What Kati did next; Let’s ban Christmas - until December
Reporter: Kati Williamson
Date published: 14 October 2008
SOMEBODY mentioned the C word the other day. I was shocked to the core. No not that one, more shocking than that.
Christmas, that’s it. It was just in passing. “What are you doing for Christmas?” they said.
Or at least I think that’s what they said, because by the time I had picked myself up off the floor I wasn’t caring for the question.
Surely we’re not thinking of it already. It’s only October for crying out loud. We’ve got Hallowe’en to go yet.
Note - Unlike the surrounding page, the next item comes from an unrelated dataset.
Relaxed point defects in Pb3O4 (P42/mbc)

Each is one defect in a periodic cell, named by the atoms that it adds and removes. Nearby atoms may have rearranged, and its site needn't be the most stable one. Unless it was free, the lattice is the bulk crystal's, which may come from another functional.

Spiders and pumpkins and other scraps that we have no idea what to do with because we’re not American.
However, last year I remember hearing the first Christmas carol at the beginning of November and the windows were full of Xmas cheer the second Bonfire night had been extinguished.
The restaurants already have their Christmas menus out. Banners surround every pub with promises of the Greatest Christmas Office Party Ever.
Who’s ever had a great office party, let alone the greatest? Surely it’s all about snogging the boss and photocopying your bum. Now that is great.
When I was a child I’m sure we weren’t even allowed to mention the C word until well after “Blue Peter” had put all four candles on the tinsel covered advent.
Are they still allowed to do that? Not one of my friends constructed one, surely down to the enormous fire risk. Parents everywhere where shoving metal coat hangers in the bin.
One year my brother and I were told that it wasn’t actually Christmas until we’d received the generic reply to our Christmas Wishes list from the Post Office, sorry, Father Christmas.
That year we put up our tree on the 5th January. They were snowed under apparently.
I think I’m going to start a campaign. “Keep December free for Christmas,” Punchy? Or “Santa’s sled won’t work in autumn” To the point?
Or “Please stop this madness, fools! You’re driving me insane with all this Christmas stuff when technically we’ve got ages to go.” Aggressive?
Actually my mother and I found ourselves in Ikea again today. They already have all their decorations up. They even have a real Christmas tree with baubles and tinsel. Is that a record? Quick ring Norris McWhirter.
Well that’s it, I’m going to send them a pamphlet from my new campaign. “Please, please, please, give us all a break.” What do you think?